■ **Work required**: Restate verbatim the span of lines below between the line with "CdP2 (P43212), relaxed in HSE12+SOC" and the line with "CdSb2 (P43212), relaxed in LDA", including those two lines, and only that span.

Data shown: Begin

Relaxed structures: CdP2

In CdP2, every P atom was replaced by As or Sb. Each began in the structure of CdP2, and the atoms and the lattice relaxed within its symmetry.

CdP2 (P43212), relaxed in LDA (VASP):
{"group": "P4_32_12", "cell": {"a": 5.231, "c": 19.553}, "sites": [["Cd", "8b", 0.1253, 0.3466, 0.2017], ["P", "8b", 0.0192, 0.0225, 0.3743], ["P", "8b", 0.1906, 0.7136, 0.4358]]}

CdP2 (P43212), relaxed in r2SCAN-L (VASP):
{"group": "P4_32_12", "cell": {"a": 5.322, "c": 19.92}, "sites": [["Cd", "8b", 0.1261, 0.3479, 0.202], ["P", "8b", 0.0205, 0.0234, 0.626], ["P", "8b", 0.1932, 0.7154, 0.4343]]}

CdP2 (P43212), relaxed in r2SCAN+D3(BJ) (our DFT code):
{"group": "P4_32_12", "cell": {"a": 5.281, "c": 19.754}, "sites": [["Cd", "8b", 0.1251, 0.3482, 0.2019], ["P", "8b", 0.0211, 0.0217, 0.626], ["P", "8b", 0.1929, 0.7157, 0.4349]]}

CdP2 (P43212), relaxed in HSE06 (our DFT code):
{"group": "P4_32_12", "cell": {"a": 5.321, "c": 19.866}, "sites": [["Cd", "8b", 0.1294, 0.3462, 0.2014], ["P", "8b", 0.0179, 0.0242, 0.6258], ["P", "8b", 0.1919, 0.7118, 0.4345]]}

CdP2 (P43212), relaxed in HSE12+SOC (our DFT code):
{"group": "P4_32_12", "cell": {"a": 5.311, "c": 19.832}, "sites": [["Cd", "8b", 0.13, 0.3459, 0.2014], ["P", "8b", 0.0174, 0.0243, 0.6258], ["P", "8b", 0.1918, 0.7114, 0.4345]]}

CdAs2 (P43212), relaxed in r2SCAN (our DFT code):
{"group": "P4_32_12", "cell": {"a": 5.64, "c": 20.718}, "sites": [["As", "8b", 0.0082, 0.024, 0.3733], ["As", "8b", 0.1848, 0.7086, 0.4394], ["Cd", "8b", 0.1285, 0.3552, 0.2007]]}

CdAs2 (P43212), relaxed in PBEsol (our DFT code):
{"group": "P4_32_12", "cell": {"a": 5.598, "c": 20.592}, "sites": [["As", "8b", 0.0055, 0.0262, 0.3734], ["As", "8b", 0.1831, 0.7084, 0.4399], ["Cd", "8b", 0.1275, 0.3541, 0.2009]]}

CdAs2 (P43212), relaxed in r2SCAN-L (VASP):
{"group": "P4_32_12", "cell": {"a": 5.663, "c": 20.856}, "sites": [["As", "8b", 0.0078, 0.0229, 0.3732], ["As", "8b", 0.184, 0.707, 0.4391], ["Cd", "8b", 0.1309, 0.3542, 0.201]]}

CdAs2 (P43212), relaxed in r2SCAN+D3(BJ) (our DFT code):
{"group": "P4_32_12", "cell": {"a": 5.602, "c": 20.605}, "sites": [["As", "8b", 0.007, 0.0251, 0.3732], ["As", "8b", 0.1845, 0.7098, 0.4395], ["Cd", "8b", 0.1274, 0.3555, 0.201]]}

CdAs2 (P43212), relaxed in HSE06 (our DFT code):
{"group": "P4_32_12", "cell": {"a": 5.645, "c": 20.758}, "sites": [["As", "8b", 0.0095, 0.0211, 0.3737], ["As", "8b", 0.1841, 0.7047, 0.439], ["Cd", "8b", 0.1318, 0.3525, 0.2007]]}

CdAs2 (P43212), relaxed in LDA (CP2K):
{"group": "P4_32_12", "cell": {"a": 5.562, "c": 20.453}, "sites": [["As", "8b", 0.0048, 0.0259, 0.3736], ["As", "8b", 0.1821, 0.7068, 0.4404], ["Cd", "8b", 0.128, 0.3528, 0.2008]]}

CdSb2 (P43212), relaxed in PBEsol (our DFT code):
{"group": "P4_32_12", "cell": {"a": 6.157, "c": 22.186}, "sites": [["Cd", "8b", 0.1408, 0.3539, 0.199], ["Sb", "8b", 0.0095, 0.9798, 0.8732], ["Sb", "8b", 0.1704, 0.688, 0.4463]]}

CdSb2 (P43212), relaxed in LDA (VASP):
{"group": "P4_32_12", "cell": {"a": 6.102, "c": 21.953}, "sites": [["Cd", "8b", 0.1395, 0.3525, 0.1988], ["Sb", "8b", 0.0102, 0.978, 0.8732], ["Sb", "8b", 0.1687, 0.6879, 0.4471]]}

Data shown: End

■ **Reply to the exercise**:
CdP2 (P43212), relaxed in HSE12+SOC (our DFT code):
{"group": "P4_32_12", "cell": {"a": 5.311, "c": 19.832}, "sites": [["Cd", "8b", 0.13, 0.3459, 0.2014], ["P", "8b", 0.0174, 0.0243, 0.6258], ["P", "8b", 0.1918, 0.7114, 0.4345]]}

CdAs2 (P43212), relaxed in r2SCAN (our DFT code):
{"group": "P4_32_12", "cell": {"a": 5.64, "c": 20.718}, "sites": [["As", "8b", 0.0082, 0.024, 0.3733], ["As", "8b", 0.1848, 0.7086, 0.4394], ["Cd", "8b", 0.1285, 0.3552, 0.2007]]}

CdAs2 (P43212), relaxed in PBEsol (our DFT code):
{"group": "P4_32_12", "cell": {"a": 5.598, "c": 20.592}, "sites": [["As", "8b", 0.0055, 0.0262, 0.3734], ["As", "8b", 0.1831, 0.7084, 0.4399], ["Cd", "8b", 0.1275, 0.3541, 0.2009]]}

CdAs2 (P43212), relaxed in r2SCAN-L (VASP):
{"group": "P4_32_12", "cell": {"a": 5.663, "c": 20.856}, "sites": [["As", "8b", 0.0078, 0.0229, 0.3732], ["As", "8b", 0.184, 0.707, 0.4391], ["Cd", "8b", 0.1309, 0.3542, 0.201]]}

CdAs2 (P43212), relaxed in r2SCAN+D3(BJ) (our DFT code):
{"group": "P4_32_12", "cell": {"a": 5.602, "c": 20.605}, "sites": [["As", "8b", 0.007, 0.0251, 0.3732], ["As", "8b", 0.1845, 0.7098, 0.4395], ["Cd", "8b", 0.1274, 0.3555, 0.201]]}

CdAs2 (P43212), relaxed in HSE06 (our DFT code):
{"group": "P4_32_12", "cell": {"a": 5.645, "c": 20.758}, "sites": [["As", "8b", 0.0095, 0.0211, 0.3737], ["As", "8b", 0.1841, 0.7047, 0.439], ["Cd", "8b", 0.1318, 0.3525, 0.2007]]}

CdAs2 (P43212), relaxed in LDA (CP2K):
{"group": "P4_32_12", "cell": {"a": 5.562, "c": 20.453}, "sites": [["As", "8b", 0.0048, 0.0259, 0.3736], ["As", "8b", 0.1821, 0.7068, 0.4404], ["Cd", "8b", 0.128, 0.3528, 0.2008]]}

CdSb2 (P43212), relaxed in PBEsol (our DFT code):
{"group": "P4_32_12", "cell": {"a": 6.157, "c": 22.186}, "sites": [["Cd", "8b", 0.1408, 0.3539, 0.199], ["Sb", "8b", 0.0095, 0.9798, 0.8732], ["Sb", "8b", 0.1704, 0.688, 0.4463]]}

CdSb2 (P43212), relaxed in LDA (VASP):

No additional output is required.